Nashotah development in early stages aims to break the mold
Would encourage community, preserve farmland

By Ryan Billingham - Freeman Staff

May 15, 2015

NASHOTAH - A new non-traditional residential development is taking shape in Nashotah.

In 2011 a group of Lake Country-based investors who wish to remain anonymous purchased the Mertins family farm along Highway C in Nashotah.

The group plans to sell 24 acres of the 237-acre parcel to Illinois-based Streetscape USA for development, and preserve the remaining land through a trust with Tall Pines Conservancy.

The residential development will be a unique environment meant to encourage community and promote lifestyle over square footage, said John McClinden, owner of Streetscape USA.

“We treat the home as a consumer product,” he said.

The plan is in what McClinden called “very preliminary stages” but also said his company is “absolutely committed” to bringing the project to fruition.

The development would feature 36 two-story homes with large front porches, greenspace, a greenhouse and other features not usually found in newer developments.
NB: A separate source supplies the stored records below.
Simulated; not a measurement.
{"formula": "Ba2NpVO6", "space_group": "C2/m", "property": "relaxed structure and formation energy", "method": {"name": "r²SCAN+U (U = 1 eV on Np and 1 eV on V)", "program": "dft", "known_error": "On 18 oxides and halides of Np and Pu in our tests, each left out of the fit of its elements' energies, it missed measured formation enthalpies by 0.04 eV per atom on average, but, partly against estimated enthalpies, it put some halides 0.05 to 0.27 too low."}, "notes": ["A learned potential took the relaxation's first steps, and DFT finished it. No distortion of lower symmetry was looked for, except any that an order of spins or orbitals brings, so the crystal may be unstable against one.", "The values with spin–orbit coupling rest on a further run, with no atom moved and the spins started along c. All the others leave it out.", "The hull is built from a list of measured and predicted phases of these elements, in the same method. Most of those were relaxed by a learned potential and then loosely by DFT, which in a few left the potential's cell as it was.", "The energies of the metals with a U, and of O₂, F₂ and Cl₂, each have a shift that is fitted to measured formation enthalpies.", "A label such as O1 counts that element's sites, in the structure's order.", "The formation energy is relative to bcc Ba, Np's fitted energy, V's fitted energy and O₂'s fitted energy.", "Our list of phases has no other structure of this formula, so none was compared.", "The moments on neptunium are the spins alone, without the orbital moment, which opposes the spin and is usually as large or larger. The real moments on neptunium, and their order, may be quite different, or they may vanish.", "Neptunium has no stable isotope, so this crystal is radioactive.", "Its gap is called direct or indirect in the zone of the magnetic cell, which is twice as large as the crystal's primitive cell and folds its bands.", "The formation energy isn't corrected for spin–orbit coupling.", "In our tests on oxides, the gap in r²SCAN with a U missed measured ones by 0.5 eV on average, and was about as often too wide as too narrow.", "With spin–orbit coupling a gap in r²SCAN+U is usually too narrow, so it needn't be nearer the real one than the gap without.", "r²SCAN+U can choose the wrong magnetic order, or give one to a crystal that really has none.", "With a U, an order of the d orbitals can distort a crystal far more than it really does."], "caution": "Some of these results are doubtful; see the notes after them.", "structure": {"cell": {"a": 10.195, "b": 5.902, "c": 5.915, "beta": 125.06}, "sites": [["Ba", "4i", 0.2498, 0, 0.7485], ["Np", "2a", 0, 0, 0], ["V", "2d", 0, 0.5, 0.5], ["O", "4i", 0.2489, 0, 0.2443], ["O", "8j", 0.0035, 0.2603, 0.2644]], "relaxed_in": "r²SCAN+U (U = 1 eV on Np and 1 eV on V)", "before_relaxation": {"source": "a calculated one from the Alexandria database", "space_group": "Fm-3m", "cell": {"a": 8.428}, "sites": [["Ba", "8c", 0.25, 0.25, 0.25], ["Np", "4a", 0, 0, 0], ["V", "4b", 0.5, 0.5, 0.5], ["O", "24e", 0.2536, 0, 0]]}}, "values": {"formation_energy_eV_per_atom": -3.141, "energy_above_hull_meV_per_atom": 58, "band_gap_eV": 1.21, "gap_is_direct": false, "least_direct_gap_eV": 1.29, "density_g_per_cm3": 7.51, "volume_Å3_per_atom": 14.57, "magnetic_order": "antiferromagnetic", "kind_of_order_is_decided_in_this_method": true, "net_moment_μB_per_formula_unit": 0.0, "band_gap_with_spin_orbit_eV": 1.1, "dimensions_of_bonding": 3, "is_polar": false, "nearest_neighbours_Å": {"V–O": 2.0, "Np–O": 2.08, "Ba–O": 2.92}, "neighbours": {"Ba": "12 O at 2.92 to 2.99 Å [BaO₁₂ cuboctahedron]", "Np": "6 O (2 at 2.08 and 4 at 2.18 Å) [NpO₆ octahedron]", "V": "6 O (4 at 2.00 and 2 at 2.10 Å) [VO₆ octahedron]", "O1": "1 Np at 2.08 Å, 1 V at 2.10 Å and 4 Ba (1 at 2.94, 2 at 2.95 and 1 at 2.98 Å)", "O2": "1 V at 2.00 Å, 1 Np at 2.18 Å and 4 Ba at 2.92 to 2.99 Å"}, "shortest_distances_of_other_pairs_Å": {"Ba–V": 3.6, "Ba–Np": 3.61}, "lowest_mixture_of_other_formulas": [{"formula": "BaNpO3", "space_group": "Pnma", "share_of_atoms": 0.5, "formation_energy_eV_per_atom": -3.444, "structure_is_by_analogy": true}, {"formula": "Ba3V2O8", "space_group": "R-3m", "share_of_atoms": 0.422, "formation_energy_eV_per_atom": -3.077, "structure_is_from": "the Materials Project"}, {"formula": "BaV10O15", "space_group": "Cmce", "share_of_atoms": 0.07, "formation_energy_eV_per_atom": -2.559, "structure_is_from": "the Materials Project"}, {"formula": "V", "share_of_atoms": 0.008}], "energy_above_that_mixture_meV_per_atom": 58}, "notes_on_the_results": {"notes": ["The crystal's structure is within 0.1 Å of space group Fm-3m.", "The crystal's relaxation began in space group Fm-3m with 10 atoms in the primitive cell, and didn't keep that symmetry.", "Through its 12 O, Ba shares faces with 6 Ba, 4 Np and 4 V, and corners with 12 Ba. Through its 6 O, Np shares faces with 8 Ba, and corners with 6 V. Through its 6 O, V shares faces with 8 Ba, and corners with 6 Np.", "The lowest calculated mixture of competing phases rests on the fitted energy of V, with which that metal's compounds are usually off by 0.1 eV for each of its atoms, and seldom by over 0.3. Alloys and other metal-rich compounds of V are left out in r²SCAN+U, and one of them might lower the mixture.", "Occupations of the f and d shells' natural orbitals, out of 1 for each spin, with U = 1 eV on Np and 1 eV on V: Np, majority 1.00, 0.99, 0.30, 0.25, 0.20, 0.11 × 2 and minority 0.21, 0.15 × 2, 0.11, 0.09, 0.07, 0.00; V, majority 0.96 × 2, 0.29, 0.21, 0.15 and minority 0.24, 0.20, 0.12, 0.08 × 2. These 5f orbitals are found without spin–orbit coupling, which would mix them, so the real states are combinations of them.", "The electrons with a U may settle in several states, and this is the lowest that a search found in this cell. The orbitals with a U have less symmetry than the starting structure, and the atoms were free to follow."]}, "run_times": {"relaxation_and_ground_state": ["The learned potential PET-OMat, first guess at the structure, which DFT may not use (10 atoms): 14 s on 4 vCPUs (AMD EPYC).", "r²SCAN+U single point, 13 runs: from 15 s (10 atoms, 5×5×5 k-mesh, light settings) to 59 s (10 atoms, 4×4×4 k-mesh, spin-polarised) on 4 vCPUs (Intel Xeon), summing to 7.9 min.", "r²SCAN+U single point, 9 runs (spin-polarised): from 25 s (20 atoms, 64 k-points, light settings) to 62 s (40 atoms, 32 k-points, light settings) on 16 vCPUs, summing to 5.7 min.", "r²SCAN+U search for the lowest filling of the orbitals, 3 runs (spin-polarised, light settings): from 24 s (20 atoms, 8 k-points) to 2.8 min (10 atoms, 16 k-points) on 4 vCPUs (Intel Xeon), summing to 4.0 min.", "r²SCAN+U relaxation (10 atoms, 5×5×5 k-mesh, spin-polarised, 15 steps): 10 min on 4 vCPUs (Intel Xeon).", "r²SCAN+U relaxation, 6 runs (spin-polarised): from 35 s (10 atoms, 300 k-points, 2 steps) to 4.2 min (10 atoms, 5×5×5 k-mesh, 18 steps) on 16 vCPUs, summing to 14 min.", "r²SCAN+U single point with band energies, 4 runs (20 atoms, spin-polarised): from 20 s (24 k-points, bands at 14 k-points) to 80 s (150 k-points, bands at 98 k-points) on 16 vCPUs, summing to 3.6 min.", "r²SCAN+U+SOC single point with band energies, 2 runs (20 atoms, 24 k-points): 2.4 min (bands at 14 k-points) and 17 min (with a search for the band edges over many further k-points) on 16 vCPUs (Intel Xeon).", "Together these used 13 vCPU-hours."]}}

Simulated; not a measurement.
{"formula": "BiCmO3", "space_group": "C2/m", "property": "relaxed structure and formation energy", "method": {"name": "r²SCAN", "program": "dft", "known_error": "On compounds of Pa to Cm in our tests, with or without rVV10, it missed over 50 measured formation enthalpies by 0.07 to 0.08 eV per atom and 147 volumes by 2.2% on average."}, "notes": ["DFT took every step of the relaxation. No distortion of lower symmetry was looked for, except any that an order of spins or orbitals brings, so the crystal may be unstable against one.", "The values with spin–orbit coupling rest on a further run, with no atom moved and the spins started along c. All the others leave it out. With Pa to Cm we haven't tested the coupling's effect on the formation energy against measurement, and it can differ much between functionals and between programs.", "The hull is built from a list of measured and predicted phases of these elements, in the same method. Most of those were relaxed by a learned potential and then loosely by DFT, which in a few left the potential's cell as it was.", "In our tests the cohesive energies of Th to Cm missed by up to 1 eV per atom.", "Without spin–orbit coupling, which lowers free atoms of Tl, Pb, Bi and Po, the cohesive energy is too high.", "The density takes Cm's mass number as 247.", "A label such as O1 counts that element's sites, in the structure's order.", "Nearly all the compounds of Cm from which the hull is built are copies of like elements' compounds, so a missing competing phase is likelier than usual.", "Curium has no stable isotope, so this crystal is radioactive.", "The gap in r²SCAN is typically 20 to 30% too narrow, by our tests.", "With spin–orbit coupling a gap in r²SCAN is usually too narrow, so it needn't be nearer the real one than the gap without.", "r²SCAN can choose the wrong magnetic order, or give one to a crystal that really has none."], "caution": "Some of these results are doubtful; see the notes after them.", "values": {"formation_energy_eV_per_atom": -2.392, "energy_above_hull_meV_per_atom": 0, "cohesive_energy_eV_per_atom": 5.31, "band_gap_eV": 1.97, "gap_is_direct": false, "least_direct_gap_eV": 1.99, "density_g_per_cm3": 10.67, "volume_Å3_per_atom": 15.69, "magnetic_order": "antiferromagnetic", "kind_of_order_is_decided_in_this_method": true, "net_moment_μB_per_formula_unit": 0.0, "formation_energy_with_spin_orbit_eV_per_atom": -2.291, "band_gap_with_spin_orbit_eV": 1.24, "dimensions_of_bonding": 3, "is_polar": false, "nearest_neighbours_Å": {"Bi–O": 2.18, "Cm–O": 2.38}, "neighbours": {"Bi": "6 O (4 at 2.18 to 2.27 and 2 at 3.01 Å) [1 more O at 3.13 Å]", "Cm": "7 O at 2.38 to 2.51 Å", "O1": "2 Bi at 2.18 and 2.25 Å and 2 Cm at 2.44 Å", "O2": "3 Cm (1 at 2.38 and 2 at 2.39 Å) and 2 Bi at 3.01 Å", "O3": "2 Bi at 2.27 Å and 2 Cm at 2.40 and 2.51 Å"}, "shortest_distances_of_other_pairs_Å": {"Bi–Bi": 3.59, "Cm–Cm": 3.59, "Bi–Cm": 3.78}, "lowest_mixture_of_other_formulas": [{"formula": "Bi2O3", "space_group": "P2_1/c", "share_of_atoms": 0.5, "formation_energy_eV_per_atom": -1.284, "structure_is_from": "the Materials Project"}, {"formula": "Cm2O3", "space_group": "Ia-3", "share_of_atoms": 0.5, "formation_energy_eV_per_atom": -3.499, "structure_is_by_analogy": true}], "energy_above_that_mixture_meV_per_atom": 0}, "structure": {"cell": {"a": 13.807, "b": 3.776, "c": 6.861, "beta": 118.7}, "sites": [["Bi", "4i", 0.1182, 0, 0.4568], ["Cm", "4i", 0.3668, 0, 0.029], ["O", "4i", 0.0615, 0, 0.7148], ["O", "4i", 0.2403, 0, 0.1724], ["O", "4i", 0.4261, 0, 0.752]], "relaxed_in": "r²SCAN", "before_relaxation": {"source": "a guess, made by putting other elements into another crystal's structure, with its cell estimated from like compounds, by learned potentials and a fit to DFT's volumes", "space_group": "C2/m", "cell": {"a": 13.733, "b": 3.746, "c": 6.784, "beta": 118.87}, "sites": [["Bi", "4i", 0.1197, 0, 0.4577], ["Cm", "4i", 0.3671, 0, 0.0318], ["O", "4i", 0.0624, 0, 0.7191], ["O", "4i", 0.2411, 0, 0.175], ["O", "4i", 0.4261, 0, 0.757]]}}, "notes_on_the_results": {"notes": ["Through its 6 O, Bi shares edges with 3 Bi and 5 Cm, and corners with 4 Cm. Through its 7 O, Cm shares edges with 5 Bi and 5 Cm, and corners with 4 Bi.", "The formation energy is relative to rhombohedral Bi, antiferromagnetic distorted double hcp Cm and O₂ molecules.", "Another structure of this formula, one built by analogy with a form of GdBiO₃, in space group R-3, lies 40 meV per atom above the crystal.", "The relaxed crystal is itself among the listed phases, one built by analogy with a form of SmBiO₃.", "In rougher runs, whose k-points may differ, another magnetic order lies only 0.2 meV per Cm above the one that is given, and has a gap in r²SCAN that is about 0.5 eV narrower.", "The band gap is indirect, from the zone-boundary point k = (1, 0, 0) to the zone-boundary point k = (0, 0, 0.5). The least direct gap lies at the zone-boundary point k = (0, 0, 0.5). Here k is in the reciprocal axes of the conventional cell."]}, "run_times": {"relaxation_and_ground_state": ["r²SCAN single point, 13 runs (spin-polarised): from 25 s (10 atoms, 60 k-points, light settings) to 68 s (20 atoms, 36 k-points, light settings) on 4 vCPUs (Intel Xeon), summing to 8.8 min.", "r²SCAN single point, 6 runs (spin-polarised): from 8 s (20 atoms, 32 k-points, light settings) to 44 s (10 atoms, 240 k-points) on 16 vCPUs, summing to 1.9 min.", "r²SCAN relaxation (10 atoms, 60 k-points, spin-polarised, 8 steps): 60 s on 16 vCPUs (Intel Xeon).", "r²SCAN single point with band energies, 2 runs (10 atoms, 240 k-points, spin-polarised): 32 s (bands at 37 k-points) and 47 s (bands at 113 k-points) on 16 vCPUs.", "r²SCAN single point with band energies (10 atoms, 48 k-points, bands at 11 k-points, spin-polarised): 64 s on 4 vCPUs (Intel Xeon).", "r²SCAN+SOC single point with band energies, 2 runs (10 atoms, 48 k-points): 2.0 min (bands at 11 k-points) and 8.0 min (with a search for the band edges over many further k-points) on 16 vCPUs (Intel Xeon).", "Together these used 4.4 vCPU-hours."]}}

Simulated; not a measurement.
{"formula": "RbCeSe2", "space_group": "R-3m", "property": "surface energy and band edges", "of": {"face": "(1 0 -1 1)", "termination": "half a plane of Rb, with Se at 0.88 Å beneath it as cut"}, "method": {"name": "r²SCAN+rVV10 on a slab", "program": "dft", "known_error": "Magnets with a gap are untested, and on ten faces of other crystals ionisation energies were on average 0.8 eV too low in r²SCAN and 0.4 eV off in HSE06, and up to 1.7 and 1.1 too low."}, "notes": ["The slab was started in the crystal's magnetic order, and no other was tried at the face.", "Its f electrons can settle in other orbitals than the crystal's, which isn't checked directly. In our tests that moved a metal's surface energy by about 0.1 J/m², and made an oxide's far too high.", "The band edges are the crystal's own, and leave out the face's states in the gap.", "The moments are sizes, for each element's outermost atoms, however deep those lie. Each is within a sphere whose radius is about 0.4 of its atom's shortest bond, so a change in that bond at the face changes the value by that alone.", "The cut leaves half of one plane on each side, and a face that ends in a whole plane can have very different values.", "The cut breaks 8.6 Rb–Se (3.45 Å) and 5.7 Ce–Se (3.00 Å) bonds per nm², for the two new faces together.", "The slab's atoms weren't shaken in DFT, so any distortion that orders the orbitals at the face may have been missed. In our tests with a U on six faces whose ions have a choice of orbitals, shaking lowered two surface energies, by 12 and 23%.", "The slab is bare and stoichiometric. A learned potential (PET-OMat) chose its cut and starting positions, from which r²SCAN+rVV10 relaxed it, with its middle held. A reconstruction may have been missed.", "The remaining notes are on the crystal's structure and ground state.", "r²SCAN leaves the 4f electron of trivalent Ce at the Fermi level, which can make an insulator a metal. A partly filled 4f shell has several states in r²SCAN, and a calculation can end in one that is up to 0.1 eV per atom above the lowest.", "r²SCAN+rVV10 can choose the wrong magnetic order, or give one to a crystal that really has none."], "caution": "Some of these results are doubtful; see the notes after them.", "values": {"surface_energy_J_per_m2": 0.62, "ionisation_energy_eV": 3.08, "electron_affinity_eV": 2.09, "gap_at_face_eV": 0.82, "filled_surface_states_above_valence_top_eV": 0.17, "tensile_surface_stress_averaged_over_directions_N_per_m": 0.3, "outer_atoms_move_out_from_slab_middle_A": {"Rb": 0.06}, "moment_within_spheres_of_topmost_atoms_μB": {"Ce": 1.01}, "their_moment_within_spheres_in_the_crystal_μB": {"Ce": 1.01}}, "structure": {"cell": {"a": 4.394, "c": 23.62}, "sites": [["Rb", "3a", 0, 0, 0], ["Ce", "3b", 0, 0, 0.5], ["Se", "6c", 0, 0, 0.2343]], "relaxed_in": "r²SCAN+rVV10", "starting_structure": "a measured one from the Crystallography Open Database", "slab": {"atoms": 48, "thickness_A": 22.5, "surface_cell": {"a": 8.27, "b": 8.79, "gamma": 74.6}}}, "ground_state": {"method": "r²SCAN+rVV10", "program": "dft", "energy_above_hull_meV_per_atom": 0, "magnetic_order": "antiferromagnetic", "kind_of_order_is_decided_in_this_method": false}, "notes_on_the_results": {"notes": ["Those differ slightly, which adds to the error of any difference between the runs, and can by itself fail a check.", "A calculation of the band edges in HSE06 failed.", "The remaining notes are on the crystal's structure and ground state.", "The magnetic order is undecided, since the lowest states are too close to rank with confidence.", "Beside the open 4f shell of trivalent Ce, the gap in r²SCAN+rVV10 usually opens at the 4f levels, and one of this size was typically a third of HSE06's in our tests."]}, "run_times": {"this_property": ["The learned potential PET-OMat, first guess at the structure, which DFT may not use (8 atoms): 7 s on 4 vCPUs (Intel Xeon).", "The learned potential PET-OMat, screening and relaxations of candidate slabs, 3 runs (at most 96 atoms): from 25 s (1 face) to 3.4 min (13 faces) on 16 vCPUs, summing to 4.4 min.", "r²SCAN+rVV10 relaxation in a fixed cell, 4 runs (9 k-points, spin-polarised, cell with vacuum): from 64 s (32 atoms, 5 steps) to 5.9 min (48 atoms, 4 steps) on 16 vCPUs, summing to 12 min.", "r²SCAN+rVV10 single point, 9 runs (spin-polarised): from 9 s (8 atoms, 132 k-points) to 7.8 min (48 atoms, 16 k-points, cell with vacuum) on 16 vCPUs, summing to 15 min.", "r²SCAN+rVV10 single point with band energies, 2 runs (48 atoms, spin-polarised, cell with vacuum): 2.4 min (12 k-points, bands at 17 k-points) and 8.7 min (16 k-points, bands at 20 k-points) on 16 vCPUs.", "HSE06 single point with band energies (8 atoms, 30 k-points, bands at 6 k-points, spin-polarised): 2.8 min on 16 vCPUs (AMD EPYC).", "r²SCAN+rVV10 single point with band energies, 2 runs (8 atoms, bands at 1 k-point, spin-polarised): 55 s (30 k-points) and 78 s (80 k-points) on 4 vCPUs (Intel Xeon).", "r²SCAN+rVV10 single point with band energies (24 atoms, 28 k-points, bands at 26 k-points, spin-polarised, cell with vacuum): 49 min on 16 vCPUs (AMD EPYC).", "HSE06 single point, with its SCF unconverged, 4 runs (32 atoms, 4 k-points, spin-polarised, cell with vacuum): 9.4 to 32 min each on 16 vCPUs, summing to 67 min.", "r²SCAN+rVV10 relaxation in a fixed cell (16 atoms, 18 k-points, spin-polarised, cell with vacuum, 5 steps): 7.4 min on 16 vCPUs (Intel Xeon).", "r²SCAN+rVV10 relaxation in a fixed cell (24 atoms, 18 k-points, spin-polarised, cell with vacuum, 2 steps): 8.0 min on 32 vCPUs (Intel Xeon).", "r²SCAN+rVV10 single point, 2 runs (28 k-points, spin-polarised, cell with vacuum): 4.7 min (16 atoms) and 21 min (24 atoms) on 16 vCPUs.", "r²SCAN+rVV10 relaxation in a fixed cell, with its SCF unconverged (24 atoms, 18 k-points, spin-polarised, cell with vacuum): 6.1 min on 16 vCPUs (AMD EPYC).", "Together these used 58 vCPU-hours.", "These runs were for 3 cuts of its faces together."]}}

Nashotah Village President Richard Lartz said the early plan was received “very positively” at a recent meeting of the Plan Commission.

“It would be great for the tax base, have a minimal impact on schools, a minimal impact on village services and be a calling card for the area,” Lartz said.

It also provides a way to preserve farmland in the county, Lartz said. The undeveloped acreage, part of the Mertins family farm once owned by Bill Mertins and then his sons, would be preserved in perpetuity in a land trust through Tall Pines Conservancy.

Susan Buchanan, executive director of Tall Pines, said she is excited about the possibility of preserving the land but acknowledged the project is in its initial stages.

“We haven’t even gone through our process,” Buchanan said.

McClinden said the concept has been well received, and indicated there is a demand for homes under 2,500 square feet in Lake Country.

The small homes are energy efficient and lower maintenance than traditional developments in the area. That’s something McClinden feels can be attractive to all types of homeowners, particularly young professionals and retirees.

McClinden said the next step in the process will be to continue to speak with local group about the initial plan for a few months then bring a more formal proposal to the township.